[Date Prev][Date Next][Thread Prev][Thread Next][Date Index][Thread Index]

Re: Curious coincidence



Maybe the gallows letters indicate the real word breaks. Maybe that's why lots
of paragraphs start with a gallows letter - everything up to the next gallows
letter could be a "real" word. (I'm not sure what a double gallows letter would
mean, or gallows letters inside others - maybe elided letters.)

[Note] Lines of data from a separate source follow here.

Answer: base-10 logarithm of the limiting high-pressure rate constant k∞ in cm³ molecule⁻¹ s⁻¹ at 100 °C -28.8, base-10 logarithm of the limiting high-pressure rate constant k∞ in cm³ molecule⁻¹ s⁻¹ at 200 °C -26.5, base-10 logarithm of the limiting high-pressure rate constant k∞ in cm³ molecule⁻¹ s⁻¹ at 300 °C -24.9 and base-10 logarithm of the limiting high-pressure rate constant k∞ in cm³ molecule⁻¹ s⁻¹ at 400 °C -23.8

Q: What does transition-state theory with Eckart tunneling on PBE0-D3(BJ)//ωB97X-D3(BJ) give for the vapor-phase ligand metathesis of GeCl4 with SiH2Cl2 giving GeHCl3 and SiHCl3 (remark: not checked against measurements)?
A: The base-10 logarithm of the limiting high-pressure rate constant k∞ in cm³ molecule⁻¹ s⁻¹ at 100 °C is -36.0, the base-10 logarithm of the limiting high-pressure rate constant k∞ in cm³ molecule⁻¹ s⁻¹ at 200 °C is -31.6, the base-10 logarithm of the limiting high-pressure rate constant k∞ in cm³ molecule⁻¹ s⁻¹ at 300 °C is -28.7 and the base-10 logarithm of the limiting high-pressure rate constant k∞ in cm³ molecule⁻¹ s⁻¹ at 400 °C is -26.6.

Q: What does transition-state theory with Eckart tunneling on PBE0-D3(BJ)//ωB97X-D3(BJ) give for the formation of IrH(CH2CHCH2)(NH2)(CO)3 from Ir(CH2CHCH2)(CO)3 and NH3 by gas-phase oxidative addition (remark: the same calculation in ωB97M-V missed its lab check on rates; may be far slower at low pressure)?
A: The base-10 logarithm of the limiting high-pressure rate constant k∞ in cm³ molecule⁻¹ s⁻¹ at 100 °C is -38.5, the base-10 logarithm of the limiting high-pressure rate constant k∞ in cm³ molecule⁻¹ s⁻¹ at 200 °C is -33.1, the base-10 logarithm of the limiting high-pressure rate constant k∞ in cm³ molecule⁻¹ s⁻¹ at 300 °C is -29.6 and the base-10 logarithm of the limiting high-pressure rate constant k∞ in cm³ molecule⁻¹ s⁻¹ at 400 °C is -27.1.

Q: What does transition-state theory with Eckart tunneling on r2SCAN-D4//ωB97X-D3(BJ) give for the gas-phase reaction H2O + Si(CH3)(OSiH3)3 → CH4 + Si(OH)(OSiH3)3 (second reactant: a molecular model of a methyl; surface modeled: a low-k organosilicate) (remark: not checked against measurements)?
A: The base-10 logarithm of the limiting high-pressure rate constant k∞ in cm³ molecule⁻¹ s⁻¹ at 100 °C is -36.3, the base-10 logarithm of the limiting high-pressure rate constant k∞ in cm³ molecule⁻¹ s⁻¹ at 200 °C is -31.7, the base-10 logarithm of the limiting high-pressure rate constant k∞ in cm³ molecule⁻¹ s⁻¹ at 300 °C is -28.6 and the base-10 logarithm of the limiting high-pressure rate constant k∞ in cm³ molecule⁻¹ s⁻¹ at 400 °C is -26.4.

Task: estimate the transition-state theory with Eckart tunneling on r2SCAN-D4//ωB97X-D3(BJ) result for the gas-phase reaction Si(CH3)2(N(CH3)2)2 + cyclo[CH2SiH2CH2SiH2] → Si(CH3)2(N(CH3)2)(CH2SiH2CH2SiH2N(CH3)2) (second reactant: a molecular model of a carbosilane ring of two Si; surface modeled: a low-k organosilicate) (remark: not checked against measurements).
Answer: base-10 logarithm of the limiting high-pressure rate constant k∞ in cm³ molecule⁻¹ s⁻¹ at 100 °C -39.4, base-10 logarithm of the limiting high-pressure rate constant k∞ in cm³ molecule⁻¹ s⁻¹ at 200 °C -34.7, base-10 logarithm of the limiting high-pressure rate constant k∞ in cm³ molecule⁻¹ s⁻¹ at 300 °C -31.6 and base-10 logarithm of the limiting high-pressure rate constant k∞ in cm³ molecule⁻¹ s⁻¹ at 400 °C -29.4

Q: What does transition-state theory with Eckart tunneling on ωB97M-V//ωB97X-D3(BJ) give for the vapor-phase ligand metathesis of TaBr5 with SiCl4 giving TaBr4Cl and SiBrCl3 (remark: not checked against measurements)?
A: The base-10 logarithm of the limiting high-pressure rate constant k∞ in cm³ molecule⁻¹ s⁻¹ at 100 °C is -28.4, the base-10 logarithm of the limiting high-pressure rate constant k∞ in cm³ molecule⁻¹ s⁻¹ at 200 °C is -25.6, the base-10 logarithm of the limiting high-pressure rate constant k∞ in cm³ molecule⁻¹ s⁻¹ at 300 °C is -23.8 and the base-10 logarithm of the limiting high-pressure rate constant k∞ in cm³ molecule⁻¹ s⁻¹ at 400 °C is -22.5.

Q: What does transition-state theory with Eckart tunneling on ωB97M-V//ωB97X-D3(BJ) give for the addition MoOF4(g) + HCl(g) → Mo(OH)ClF4(g) (remark: not checked against measurements; may be far slower at low pressure)?
A: The base-10 logarithm of the limiting high-pressure rate constant k∞ in cm³ molecule⁻¹ s⁻¹ at 100 °C is -29.3, the base-10 logarithm of the limiting high-pressure rate constant k∞ in cm³ molecule⁻¹ s⁻¹ at 200 °C is -25.9, the base-10 logarithm of the limiting high-pressure rate constant k∞ in cm³ molecule⁻¹ s⁻¹ at 300 °C is -23.7 and the base-10 logarithm of the limiting high-pressure rate constant k∞ in cm³ molecule⁻¹ s⁻¹ at 400 °C is -22.0.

To speculate further, the fact that lots of words end with the same few
characters may be because, as in Arabic, certain letters are not allowed to join
the following letter. What appear to be word gaps would just be do to the ramdom
choice of letters in the text.

This could also account for the high frequency (or so it seems) of very short
words, when two of these "final" letters come together..

Bruce Grant

Jorge Stolfi wrote:

> Hi,
>
> Over the past few weeks I have been counting VMS beans of various
> shapes and colors, extracted from the almost complete, not-so-bad,
> majority-vote transcription in EVA.
>
> I just noticed a curious coincidence:
>
>   total *occurrences* of words (tokens) with
>
>      0 gallows .... 17363  (49.4%)
>      1 gallows .... 17443  (49.6%)
>      2 gallows ....   323   (0.9%)
>      3 gallows ....     3
>
> These numbers look more suspicious than the elections in Peru. 8-)
>
> Many (if not all) of the 2- and 3-gallows words are probably due to
> omission of word spaces by the transcribers. Other data errors may
> have injected a few percent of noise in these figures.
>
> Still, the coincidence is intriguing. It seems safe to assume that a
> "correct" Voynichese word can have at most one gallows; so we have
> almost exact 50-50 split between 0-g and 1-g words.
>
> Maybe this is merely an amazing linguistic coincidence. Perhaps the
> presence of gallows indicates an independent binary phonetic
> attribute (say, voiced vs. unvoiced, high/low register, front/back); and
> Voynichese happens to be an extremely efficient language, that makes
> full use of that available bit.
>
> Or could this be something else?  Three possibilities that I can
> think of:
>
>   * Voynichese "words" are actually keys into a codebook-style cipher,
>     encoded in a notation resembling Roman numerals (only more complicated);
>
>   * Voynichese is a complex "randomizing" code à la Vigenère,
>     where the encrypted numeric text is further scrambled
>     with a second, complicated encoding responsible for the peculiar
>     word structure;
>
>   * Voynichese "words" are generated, at least in part, by throwing
>     dice; and the gallows belong to the random part.
>
> In all these scenarios, the presence/absence of gallows would be a
> low-order bit in the encoding. That would explain the precise 50-50
> split ---- in spite of the fact that the VMS word frequencies are as
> irregular as those of any natural language
>
> Comments, anyone?
>
> All the best,
>
> --stolfi
>
> PS. I hope to post a summary of my bean-counting over the
> weekend.